All Around Australia in a Campervan

27 01 2012

About eleven years ago, and around the same time when I met my lovely wife in Berlin and she started her life as a campervan co-driver, her brother Clayton met Megan, his future wife, in Australia. And as things go, she also owned a T2b VW campervan. Together with their two dogs, Dragon and Maudie, they started on a road trip all the way around Australia which took them about a year and covered 36000 km. The journey went from Geelong in Victoria via Adelaide in South Australia, Perth and Broome in Western Australia to Darwin in the Northern Territory, and then via Mount Isa, Cairns, and Brisbane in Queensland and Melbourne in Victoria back to Geelong. Except for defect cylinder heads (replaced in Port Lincoln, quite at the beginning of the trip) and the regular oil changes and valve adjustments, their faithful kombi, a white 1976 2L/70 h.p. T2b bus, needed no further work and brought them safely from start to end. To avoid new problems with the cylinder heads, they did the whole trip at a friendly speed of maximum 80 km/h and with regular breaks to avoid engine overheating. Below are some photos from along the way. Check out this cool kombi in full travel gear, including water buffalo horns at the front of the roof rack and a trailer for more equipment (and lots of dog food).
Sadly, they had to part with the kombi in 2006, but the bus is still alive and kicking in the Geelong area and the new owner seems to have given her a full restoration, including a new blue-and-white paint job and a new engine.

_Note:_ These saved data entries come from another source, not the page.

Relaxed structures: amorphous SiO2/HfO2 with an oxide layer of 75% Ho and 25% Ga

Each slab has the added oxide between SiO2 below and HfO2 above. Learned potentials melted, quenched and relaxed it. DFT then relaxed only its middle, for up to 12 steps.

A slab (Ga2Hf24Ho6O108Si24), relaxed in r2SCAN:
164
Lattice="10.5 0 0 0 10.5 0 0 0 29" pbc="T T F"
O 4.816 9.271 5.261
O 5.303 1.534 5.387
O 2.946 6.941 5.484
O 7.318 10.379 5.472
O 1.127 8.597 5.575
O 5.71 4.229 5.688
Si 5.718 0.02 5.835
O 1.994 0.681 5.904
O 5.503 6.865 5.969
Si 4.252 7.87 5.977
O 0.053 6.23 6.051
O 3.381 3.003 6.235
O 7.854 5.862 6.187
Si 1.434 7.113 6.17
O 9.991 10.393 6.178
O 0.699 2.908 6.345
Si 5.011 2.874 6.269
Si 1.025 9.971 6.403
Si 8.499 0.38 6.484
O 8.59 2.023 6.462
Si 6.28 5.552 6.475
Si 2.096 2.129 6.66
Si 9.253 5.872 7.019
Si 9.8 2.844 7.192
O 3.852 8.416 7.444
O 5.594 0.103 7.458
O 9.397 4.352 7.558
O 5.571 2.79 7.814
O 1.685 7.072 7.789
O 1.512 9.627 7.933
O 8.112 10.235 7.927
O 6.005 5.307 8.076
O 2.183 1.842 8.265
O 9.069 6.907 8.283
Si 2.499 8.381 8.325
O 10.091 1.973 8.528
Si 6.66 10.375 8.64
Si 5.738 3.947 8.953
O 6.327 8.875 9.165
Si 1.008 1.955 9.357
O 6.23 0.874 9.817
O 4.428 4.083 9.832
O 6.977 3.343 9.922
Si 8.904 7.183 9.876
O 2.745 8.458 9.929
O 1.194 3.355 10.189
O 9.236 8.763 10.337
O 1.17 0.756 10.419
O 9.789 5.98 10.501
O 7.373 6.974 10.487
Si 6.386 8.245 10.629
Si 7.093 1.914 10.734
O 8.515 0.999 10.807
O 3.34 6.171 10.795
Si 4.155 4.854 11.235
Si 3.354 7.707 11.26
Si 8.63 9.932 11.333
O 4.951 8.21 11.361
O 7.066 9.407 11.607
Si 1.604 3.583 11.734
Si 1.875 0.75 11.893
O 3.454 0.694 11.956
O 3.131 3.894 12.043
O 5.454 5.15 12.068
Si 9.766 5.505 12.054
O 6.446 1.921 12.217
O 0.658 4.683 12.437
O 8.7 4.35 12.464
O 1.266 2.197 12.55
Ho 5.316 0.055 12.701
O 2.781 7.929 12.709
O 1.207 10.071 12.718
O 9.697 6.889 12.838
O 9.158 9.994 12.828
Ho 6.76 4.433 13.511
Si 10.49 10.04 13.764
Ho 9.876 3.034 14.051
O 7.515 6.369 14.31
O 10.461 0.933 14.569
Ga 2.618 7.925 14.566
O 0.06 8.782 14.71
O 7.852 2.786 14.784
Hf 9.573 7.019 14.79
O 5.833 10.296 14.764
O 9.863 5.033 15.06
O 1.41 6.591 15.116
O 4.476 7.636 15.21
O 5.493 4.917 15.34
O 2.621 9.6 15.358
O 4.853 2.043 15.594
O 2.546 3.367 15.612
Hf 6.693 1.428 15.701
Hf 6.253 6.758 15.8
Ho 1.583 1.352 16.051
O 0.056 3.012 16.183
Hf 1.249 4.876 16.178
O 8.363 8.05 16.174
Hf 4.321 3.747 16.481
Ho 4.501 9.414 16.495
Ho 8.68 4.006 17.143
O 7.346 0.148 17.237
O 3.075 5.387 17.202
O 7.218 5.631 17.249
O 0.098 0.266 17.427
O 6.795 2.655 17.352
O 3.054 0.38 17.483
O 10.414 5.412 17.574
O 5.868 7.827 17.586
Hf 8.983 9.328 17.605
O 0.332 8.309 18.05
Ga 1.756 9.498 18.101
O 3.168 8.293 18.195
O 4.329 3.108 18.355
O 1.596 2.502 18.487
Hf 7.107 1.396 18.92
O 8.866 2.663 18.853
Hf 3.371 6.464 18.874
Hf 6.913 6.665 18.933
O 8.498 7.972 18.972
Hf 10.485 1.544 19.053
Hf 3.394 1.594 19.059
Hf 10.234 6.655 19.09
O 5.246 0.585 19.416
O 8.715 0.166 19.46
O 8.597 5.485 19.539
O 5.152 5.753 19.506
O 1.629 0.13 19.605
O 1.618 5.868 19.571
O 3.412 1.51 21.16
O 6.908 1.506 21.161
O 10.413 1.505 21.166
O 3.414 6.759 21.167
O 6.91 6.756 21.17
O 10.409 6.755 21.17
O 3.407 4.233 21.362
O 6.909 4.232 21.361
O 10.413 4.229 21.361
O 3.408 9.484 21.365
O 6.911 9.478 21.36
O 10.41 9.48 21.357
Hf 1.659 0.096 21.646
Hf 5.161 0.093 21.648
Hf 8.659 0.094 21.647
Hf 1.66 5.344 21.654
Hf 5.159 5.346 21.655
Hf 8.662 5.345 21.652
Hf 3.409 2.756 22.747
Hf 6.908 2.758 22.745
Hf 10.41 2.759 22.748
Hf 10.41 8.012 22.749
Hf 3.409 8.009 22.752
Hf 6.911 8.007 22.752
O 1.667 1.463 23.12
O 5.161 1.463 23.119
O 8.653 1.466 23.117
O 1.666 6.716 23.124
O 5.16 6.713 23.129
O 8.662 6.715 23.125
O 1.658 3.903 23.18
O 5.156 3.903 23.175
O 8.661 3.905 23.172
O 1.655 9.156 23.174
O 5.161 9.153 23.173
O 8.661 9.157 23.173

A slab (Ga2Hf24Ho6O108Si24), relaxed in r2SCAN:
164
Lattice="10.5 0 0 0 10.5 0 0 0 29" pbc="T T F"
O 3.835 1.949 5.244
O 5.42 7.312 5.243
O 4.566 9.791 5.326
O 7.179 9.641 5.405
O 4.214 4.76 5.491
O 2.009 0.063 5.678
O 0.617 8.298 5.735
O 9.753 10.49 5.736
O 2.869 7.014 5.782
Si 5.799 8.831 5.809
Si 3.579 0.453 5.887
O 0.619 5.64 5.87
Si 4.319 6.324 5.987
O 7.817 1.751 6.094
Si 3.627 3.347 6.09
Si 8.202 0.136 6.216
Si 0.658 9.84 6.232
O 2.006 3.444 6.268
Si 1.352 7.005 6.331
O 9.778 3.491 6.378
Si 0.667 4.243 6.7
Si 8.435 2.931 7.078
O 5.976 8.555 7.402
O 3.978 0.544 7.465
O 4.425 3.103 7.486
O 7.401 4.099 7.601
O 4.625 6.351 7.589
O 0.725 9.852 7.841
O 8.092 10.269 7.811
O 1.272 7.04 7.964
Si 4.677 1.736 8.324
O 0.771 4.534 8.299
O 8.822 2.155 8.445
Si 5.634 7.336 8.415
O 6.238 1.427 8.648
Si 7.788 0.97 8.859
O 6.863 6.361 8.865
Si 1.32 5.853 9.047
Si 7.175 4.802 9.081
Si 1.076 10.273 9.329
O 2.831 5.779 9.607
O 1.41 1.323 9.704
O 4.76 7.756 9.717
O 4.006 1.635 9.772
O 2.544 9.737 9.791
O 8.548 4.802 9.913
O 5.938 4.183 9.953
O 0.319 6.244 10.254
O 8.124 0.507 10.389
O 10.417 9.768 10.403
Si 2.833 0.775 10.458
Si 3.703 6.819 10.504
Si 9.534 5.437 11.027
Si 9.392 0.22 11.386
Si 5.359 4.352 11.488
O 2.695 7.542 11.544
O 4.551 5.86 11.57
O 10.228 4.172 11.71
O 4.136 3.323 11.781
O 10.062 1.582 11.868
O 2.866 0.636 12.014
O 9.107 6.652 11.953
Ho 0.287 7.987 11.977
O 6.519 4.298 12.554
O 9.316 9.668 12.626
Si 0.057 2.916 12.668
O 1.658 2.942 12.847
Si 3.236 3.136 13.135
Hf 3.122 6.422 13.278
O 1.095 6.582 13.658
O 7.306 1.136 13.846
O 1.35 8.999 13.846
O 3.439 4.601 13.852
O 9.736 3.076 14.036
Ho 3.122 10.377 14.04
O 3.769 2.026 14.148
O 5.148 9.958 14.068
Ho 7.443 3.239 14.161
O 4.244 7.097 14.597
Ga 9.261 9.864 14.578
Si 6.491 0.016 14.701
Si 0.859 7.767 14.82
O 7.543 9.279 15.044
O 9.816 8.097 15.19
O 10.086 0.714 15.403
O 5.924 3.767 15.742
Ga 9.775 2.404 16.019
O 8.527 3.879 16.046
Ho 4.537 5.482 16.026
O 1.822 7.382 16.023
O 2.985 0.289 16.24
O 6.234 0.737 16.157
Ho 4.34 2.081 16.233
O 3.128 3.976 16.435
Ho 7.8 7.938 16.919
O 0.473 2.64 17.509
Hf 7.206 3.797 17.54
O 6.228 5.66 17.644
O 8.725 9.663 17.588
O 8.473 2.013 17.65
O 0.761 5.603 17.9
O 6.222 9.117 17.86
O 0.813 9.175 17.867
O 5.822 2.288 17.994
Hf 1.87 7.383 17.999
Hf 2.283 0.12 18.106
Hf 7.222 0.469 18.075
O 3.008 2.09 18.124
Hf 2.072 3.965 18.101
O 3.492 6.087 18.054
O 3.308 8.771 18.348
O 8.935 7.348 18.781
O 8.726 4.172 19.001
Hf 9.86 2.239 19.269
Hf 9.868 9.319 19.256
Hf 4.994 5.579 19.381
Hf 9.949 5.706 19.413
Hf 4.943 9.212 19.4
Hf 4.525 2.225 19.52
O 3.638 0.339 19.635
O 0.765 0.579 19.634
O 3.54 4.04 19.567
O 8.731 0.514 19.664
O 6.09 0.444 19.83
O 0.711 3.864 19.876
O 6.081 3.947 19.866
O 0.84 7.42 19.857
O 5.734 7.396 19.918
O 4.851 2.203 21.511
O 10.106 2.187 21.512
O 4.854 5.693 21.511
O 10.11 5.69 21.513
O 4.853 9.191 21.504
O 10.103 9.196 21.506
O 2.13 2.197 21.71
O 7.379 2.196 21.705
O 2.133 5.694 21.706
O 7.385 5.691 21.7
O 2.13 9.195 21.699
O 7.377 9.192 21.71
Hf 1.015 0.445 21.992
Hf 6.267 0.445 21.992
Hf 1.017 3.945 21.998
Hf 6.264 3.945 21.995
Hf 1.017 7.445 21.99
Hf 6.266 7.44 21.992
Hf 3.601 2.196 23.096
Hf 8.851 2.192 23.094
Hf 3.602 5.695 23.096
Hf 8.85 5.691 23.093
Hf 3.601 9.194 23.087
Hf 8.853 9.192 23.091
O 2.454 0.443 23.518
O 4.893 0.446 23.459
O 7.704 0.445 23.519
O 10.144 0.44 23.466
O 2.453 3.948 23.527
O 4.895 3.948 23.47
O 7.703 3.945 23.522
O 10.144 3.94 23.468
O 2.454 7.448 23.517
O 4.894 7.445 23.463
O 7.704 7.438 23.519
O 10.144 7.447 23.46

A slab (Ga2Hf24Ho6O108Si24), relaxed in r2SCAN:
164
Lattice="10.5 0 0 0 10.5 0 0 0 29" pbc="T T F"
O 3.696 0.195 5.222
O 1.957 2.213 5.259
O 0.95 10.071 5.309
O 6.264 9.827 5.422
O 7.103 7.134 5.595
O 8.821 9.131 5.605
Si 2.177 0.62 5.682
O 6.562 4.452 5.69
O 9.173 5.46 5.686
O 1.336 4.87 5.776
O 0.394 7.495 5.937
O 3.919 3.954 6.034
Si 7.304 8.705 6.05
Si 5.102 0.3 6.078
Si 2.313 3.588 6.126
Si 7.601 5.665 6.132
Si 10.387 9.056 6.093
O 5.554 1.892 6.198
Si 0.138 5.901 6.286
Si 5.445 3.518 6.492
O 2.238 0.575 7.29
O 10.259 9.547 7.635
O 4.855 10.169 7.562
O 2.057 3.175 7.673
O 6.982 8.707 7.663
O 7.612 5.646 7.755
O 0.058 5.784 7.901
O 5.776 3.847 8.082
Si 1.889 1.726 8.358
Si 5.565 8.991 8.428
O 4.657 7.613 8.467
O 0.335 1.472 8.754
Si 6.919 4.729 8.886
Si 10.296 10.442 8.964
Si 0.812 5.922 9.345
O 2.019 7.096 9.338
O 8.056 3.715 9.412
O 8.731 10.481 9.474
O 2.716 1.382 9.706
Si 3.646 7.088 9.69
O 6.111 9.687 9.805
O 1.549 4.56 9.892
O 3.915 5.521 9.871
O 6.415 5.631 10.093
O 0.642 9.696 10.111
Si 7.392 0.011 10.349
O 10.111 6.192 10.382
O 7.109 1.615 10.647
Si 2.946 4.577 10.734
Si 8.077 2.968 10.829
O 3.866 3.261 10.921
O 4.106 7.772 11.113
Si 3.228 1.773 11.195
O 9.523 2.865 11.42
Si 0.317 9.172 11.609
Si 6.637 5.36 11.674
O 9.485 8.232 11.705
O 6.979 3.75 11.847
Si 9.48 6.6 11.832
O 4.383 0.917 11.867
O 7.543 10.059 11.907
O 7.941 6.182 12.056
O 2.062 2.148 12.315
O 2.606 4.995 12.268
O 1.531 8.496 12.309
O 10.181 0.016 12.399
O 5.328 5.85 12.473
Si 4.766 7.415 12.59
Ho 6.112 1.622 12.864
O 6.106 8.192 13.036
Si 8.657 10.437 13.039
O 10.271 6.015 13.079
Ho 10.475 2.151 13.174
O 8.33 1.463 13.421
Ho 1.728 6.715 13.494
Hf 3.027 3.53 13.804
O 3.717 7.649 13.792
O 5.176 3.376 13.921
O 8.539 9.512 14.319
O 5.908 0.137 14.638
O 1.195 3.084 14.776
Hf 6.667 8.679 14.81
O 2.74 5.132 14.899
O 3.386 1.888 15.019
O 0.352 0.347 15.168
Si 6.022 3.849 15.248
O 7.611 3.873 15.153
O 1.381 7.846 15.355
O 8.139 7.565 15.614
O 5.64 5.346 15.74
Ga 3.17 8.324 15.67
O 5.119 8.091 16.042
Ho 10.08 8.864 15.965
Hf 4.746 0.743 16.142
Hf 1.668 1.405 16.06
O 3.059 10.096 16.176
O 5.486 2.8 16.421
Ho 8.158 5.63 16.363
Ho 1.553 4.711 16.633
O 10.226 5.781 17.087
O 0.811 2.777 17.333
Hf 4.928 6.355 17.294
O 3.11 7.389 17.454
O 6.087 0.546 17.607
O 3.309 1.628 17.696
O 3.57 4.679 17.724
O 6.817 6.587 17.82
O 10.122 0.471 18.047
O 10.064 8.152 18.147
Hf 4.745 3.177 18.278
O 6.099 4.367 18.899
Hf 10.19 2.372 18.988
O 9.751 4.261 19.085
Hf 10.095 6.215 19.157
Hf 3.087 7.974 19.35
O 4.341 9.582 19.341
Hf 6.78 0.385 19.439
Hf 3.058 0.589 19.439
O 1.719 9.55 19.436
Hf 10.048 9.623 19.425
Ga 6.637 5.989 19.612
O 8.066 9.485 19.575
O 4.841 6.868 19.678
O 8.281 1.726 19.796
O 1.365 1.82 19.927
O 4.83 1.786 19.87
O 8.336 6.718 19.946
O 1.363 6.901 19.884
O 3.082 0.418 21.536
O 6.587 0.418 21.536
O 10.085 0.417 21.537
O 3.09 5.668 21.536
O 6.591 5.668 21.533
O 10.087 5.667 21.535
O 3.091 2.945 21.736
O 6.593 2.946 21.733
O 10.09 2.946 21.735
O 3.09 8.197 21.731
O 6.588 8.196 21.728
O 10.09 8.195 21.731
Hf 1.339 1.834 22.022
Hf 4.842 1.835 22.021
Hf 8.34 1.833 22.022
Hf 1.34 7.084 22.018
Hf 4.839 7.084 22.016
Hf 8.339 7.084 22.015
Hf 3.091 4.419 23.123
Hf 6.593 4.423 23.121
Hf 10.09 4.419 23.122
Hf 3.088 9.671 23.121
Hf 6.588 9.668 23.12
Hf 10.088 9.67 23.121
O 1.337 0.465 23.495
O 4.836 0.466 23.493
O 8.338 0.466 23.497
O 4.843 3.276 23.547
O 8.341 3.276 23.547
O 1.341 5.715 23.491
O 4.842 5.716 23.49
O 8.339 5.719 23.494
O 1.339 8.524 23.543
O 4.839 8.524 23.544
O 8.337 8.525 23.54
O 1.339 3.273 23.55

A slab (Ga2Hf24Ho6O108Si24), relaxed in r2SCAN:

Through the Nullabor Plain in the Great Sandy Dessert, on the way from Adelaide to Perth.

At the Coopers Beer Brewery in Adelaide, South Australia.

At the start of the longest straight road of Australia (in Western Australia, between Balladonia and Caiguna, on the way from Adelaide to Perth).

Camping in the outback just out of Madiura. Note the wire mesh on the kombi to protect the front windscreen from dirt and stones (and in one case a plague of locusts).

Another stopover, at Noble Falls, 50 km east of Perth. Cool buffalo horns on the roof rack.





The Australian “Bier Doktor”

25 01 2012

Here comes something like a local celebrity of the Geelong kombi scene. A late T1 panel van in perfect condition, advertising “The Beer Doctor” in German. It seems most T1 owners in Australia have safari windows fitted at the front. Must be nice in the current very hot summer temperatures. Wind screen wipers not folded down but taken off for this sunny day. Air vents in the back located higher than with the T1 window buses. Probably panel van-specific. Seems the one set of air intakes supplies both the engine compartment and the cargo area with fresh air. The doors for the back section feature a depression that makes sense only if they were on the other side (would then allow door to fold over the handle of the front door). Could be that these doors were produced only for the left hand drive markets and then used “the other way around” for right hand drive models. Judging from the back lid (already same as with the T2s from 1967 onwards) this T1 is one of the last models, from between 1964 and 1967. What a fantastic vehicle!